Monday, July 28, 2008

Grid16

Grid16 is a collection of minigames, much like Four Second Frenzy (review here), and like Four Second Frenzy, it is brought to you by the prolific jmtb02, which means that you'll see a well-polished game with not necessarily particularly deep gameplay. (Unlike Four Second Frenzy, however, in which each game has its own separate designer and hence separate aesthetic, here all the games are designed by jmtb02, which gives the game a much more unified feel.)

The basic gameplay concept is very simple: one out of the 16 minigames starts, and you play it for a few seconds. If you survive, you are switched to a different minigame; if you fail, then that minigame is removed from the rotation. When you've failed on all 16 minigames, the game ends and gives your rating in three different categories of game skills, which is kind of neat. As you go along, the speed multiplier increases, making the games considerably more difficult. Grid16 doesn't even give you the courtesy of flashing an instruction before starting a game; you're plunged right in, with some text of varying helpfulness scrolling along the top.

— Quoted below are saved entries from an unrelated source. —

crystal	system	method	remark	result
non-crystalline InGaZnO₄ formed by cooling at 3 kelvin per picosecond	O atom (bonded to 2 In and 1 Ga; 2.96 Å from the defect) at an O vacancy holding two H (charge 0; as two H on metals; the missing O was bonded to 2 In and 1 Zn; nearest metals In at 2.0 Å, In at 2.1 Å, Zn at 2.2 Å, Ga at 2.9 Å and Zn at 3.3 Å)	HSE06 on r2SCAN geometries	such values missed their lab check; a learned potential made the glass	¹⁷O NMR quadrupolar coupling parameter C_Q 5.40 MHz
wurtzite AlN with Zr on 6.25% of the cation sites and compensating vacancies on 2.08% of the cation sites	(0001) film at -3% biaxial strain, one quasi-random Al44Zr3N48 cell	DFT (PBEsol)	not checked against measurements	cell length a 3.063 Å; c-axis length 5.072 Å
c-silicon	Cl interstitial, defect charge of +1	r2SCAN + T-matrix	not checked against measurements; rough, as an atom is too loosely held to be harmonic	ν_res for phonon scattering 1.3 THz
dissociation of BF₂Br into BF₂ and Br in the gas phase	-	r2SCAN-D4//ωB97X-D3(BJ)	not checked against measurements	bond strength (BDE, 0 K) 4.33 eV
gas-phase reaction GeH3(NEtMe) → GeH4 + MeN=CHMe	-	transition-state theory on r2SCAN-D4//PBE0-D3(BJ)	not checked against measurements	log10 k_uni (s⁻¹) in the high-pressure limit at 200 °C -18.5; log10 k_uni (s⁻¹) in the high-pressure limit at 300 °C -12.8; log10 k_uni (s⁻¹) in the high-pressure limit at 400 °C -8.9
amorphous 2:1:1 indium-gallium-zinc oxide	O atom (bonded to 2 In and 1 Ga; 1.84 Å from the defect) at an O vacancy holding two H (charge +2; as one H on metal and a hydroxyl; the missing O was bonded to 3 In; nearest metals In at 1.9 Å, In at 2.1 Å, In at 2.3 Å, In at 3.1 Å and Ga at 3.3 Å)	r2SCAN meta-GGA	not checked against measurements; a learned potential made the glass; without the cell's charged background, about 0.2 eV higher per unit of positive charge; with the core hole its sign may differ	O 1s binding energy shift without final-state effects, relative to the O average in the defect-free film 0.12 eV; initial-state contribution to the O 1s binding energy shift, referenced to the same atom with no defect present 0.23 eV
CCCC adsorbed on Al/Ir-terminated IrAl(110)	-	rev-vdW-DF2	-	q_Bader(ads) -1.68 e; adsorption-induced work function change at a coverage of one adsorbate per 1.02 nm² -0.10 eV; ω_max of the adsorbate (harmonic) 1698 1/cm
OH-containing amorphous SiO₂ (OH/Si molar ratio 1/6, cell composition Si₃₆O₇₅H₆)	reaction Si-O + HCl → Si-Cl + H-O of one molecule with one Si-O bond, precursor state, intact molecule beside a representative 1.59 Å bond in a 172° Si–O–Si bridge, target Si bound to 4 O, departing O to 2 Si	r2SCAN+rVV10	the glass is a bond-switching model	distance between the attacked Si and the leaving O 1.59 Å; distance between the attacked Si and the Cl of the molecule 3.28 Å; d(Cl_molecule–H_transferred) 1.29 Å; separation between the departing oxygen and the hydrogen being transferred 3.21 Å
Ru at the coincidence interface of Cu(111) with β-Si3N4(0001)	one solute atom per 0.50 nm², matched at 9:1 surface cells, rotated by 0°, Si3N4 strained by -0.3% and -0.3%	RPBE	the same calculation in r2SCAN missed its lab check; an idealized interface, with no sites tried inside the Si3N4; the conductor would break within itself first; the fracture surfaces are metastable; includes a transfer of charge that parted faces wouldn't have	ΔW_sep per solute atom (Rice-Wang), solute on the Si₃N₄ fracture surface, negative for embrittlement 1.18 eV
P-doped silica glass (PSG, atomic P/Si = 1/8, Si₃₂P₄O₇₄ supercell)	reaction Si-O + HF → Si-F + H-O of one molecule with one Si-O bond, attack on Si bonded to 4 O, cleaving one typical 1.62 Å bond to O that bridges 2 Si at 148°	rev-vdW-DF2 on r2SCAN+rVV10 geometries	not checked against measurements; the glass is a bond-switching model	energy of the pre-reaction complex relative to the gas-phase molecule and the bare glass -0.23 eV
metal-insulator-metal stack (monoclinic HfO₂(010), W(110) electrodes, O excess of 5.6 atoms/nm²)	mean line of the regular W atoms inside the electrode in a stack	r2SCAN ΔSCF	one small model of the interface	W 4f7/2 binding energy relative to the Fermi level, calibrated to one measured line 31.09 eV
loss of H⁻ from gaseous ScH₂⁻ to give ScH	-	ωB97M-V//ωB97X-D3(BJ)	not checked against measurements; spin-contaminated; a ground state's spin is unsure	E_diss at 0 K 2.62 eV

The main problem with Grid16 is that it has the reward system backwards. Games that you're bad at you will get quickly eliminated in, meaning that you don't get much of a chance to improve in those games. This is especially frustrating when you don't even see a minigame until the speed multiplier has already been cranked up a few notches, giving you even less of a chance to survive your first time. (The minigame selection is always random, so you may see one minigame several times before you see the first appearance of another.) Conversely, you can do well by being proficient in only a few games, since once you're down to just a few minigames left you'll just keep getting those. In the extreme case, you could probably just practice to be really good at one game and ignore the other fifteen entirely. This kind of defeats the purpose of having so many minigames, really. The other flaw is that one of the games is bugged -- at least in some Flash versions (it works fine on my home computer, but not other computers), it's possible to fall through the floor, which makes the game awfully easy. One other thing to watch out for is that each minigame always picks up from where you left it off last time, which can be surprisingly frustrating -- you can't just plan to survive for your three seconds (or however long it is), but always have to be thinking ahead.

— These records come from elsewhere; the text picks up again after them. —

First-principles data

* TiAg6Al in Pmm2: MGGAC reflectivity R(λ = 589 nm) 63.06 %, n(589 nm) 3.219, imaginary part of the refractive index at 589 nm 4.131, n(193 nm) 1.110, imaginary part of the refractive index at 193 nm 1.692
* PSbTi2 in P63/mmc, uniaxial [11-20] strain of +1%: LAK reflectivity R(λ = 589 nm) 42.55 %, n(589 nm) 3.277, imaginary part of the refractive index at 589 nm 2.126, n(193 nm) 1.726, imaginary part of the refractive index at 193 nm 2.335
* post-perovskite MgO3Si, under biaxial strain of -2% in the (001) plane: DFT-PBEsol reflectivity R(λ = 589 nm) 8.968 %, n(589 nm) 1.855, imaginary part of the refractive index at 589 nm 0.000, n(193 nm) 2.099, imaginary part of the refractive index at 193 nm 0.109 [experiment: unstrained MgO3Si (clinoenstatite): refractive index = 1.654 (at 589 nm, single value for biaxial crystal)]
* Be2Hg2S3Te in P4mm: DFT-r2SCAN reflectivity R(λ = 589 nm) 35.22 %, n(589 nm) 1.756, imaginary part of the refractive index at 589 nm 1.802, n(193 nm) 1.994, imaginary part of the refractive index at 193 nm 2.155
* F4O2Rb2Te in I4/m, uniaxial [100] strain of -1.5%: DFT-HSE06 reflectivity R(λ = 589 nm) 3.528 %, n(589 nm) 1.462, imaginary part of the refractive index at 589 nm 0.000, n(193 nm) 1.648, imaginary part of the refractive index at 193 nm 0.090
* Al3Ru in P63/mmc: DFT-r2SCAN reflectivity R(λ = 589 nm) 32.24 %, n(589 nm) 2.892, imaginary part of the refractive index at 589 nm 1.387, n(193 nm) 2.209, imaginary part of the refractive index at 193 nm 3.325
* Ni3W in P63/mmc, biaxially strained by +3.6% in the (11-20) plane, cell otherwise fixed: DFT-r2SCAN reflectivity R(λ = 589 nm) 67.60 %, n(589 nm) 4.421, imaginary part of the refractive index at 589 nm 5.019, n(193 nm) 1.016, imaginary part of the refractive index at 193 nm 2.094
* hexagonal B2Nb: optPBE-vdW reflectivity R(λ = 589 nm) 74.03 %, n(589 nm) 1.724, imaginary part of the refractive index at 589 nm 4.373, n(193 nm) 2.390, imaginary part of the refractive index at 193 nm 2.329
* Cl6CoTi in R-3: DFT-PBEsol reflectivity R(λ = 589 nm) 22.48 %, n(589 nm) 2.413, n(193 nm) 1.659, imaginary part of the refractive index at 193 nm 0.432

As befits a jmtb02 production, the production values are solid -- the graphics are simple but clean, and the music is nicely intense, but there is the occasional typo. This is not an easy game -- even getting the easy badge is not quite trivial, and getting the hard badge is exceedingly difficult. Unless, alas, your computer is slow, in which case it's much, much easier. Overall, while I generally enjoy the minigame concept, the fact that I really don't get to enjoy the whole game but just end up playing the same few minigames repeatedly is kind of a disappointment, so I wouldn't rank this quite as highly as Four Second Frenzy.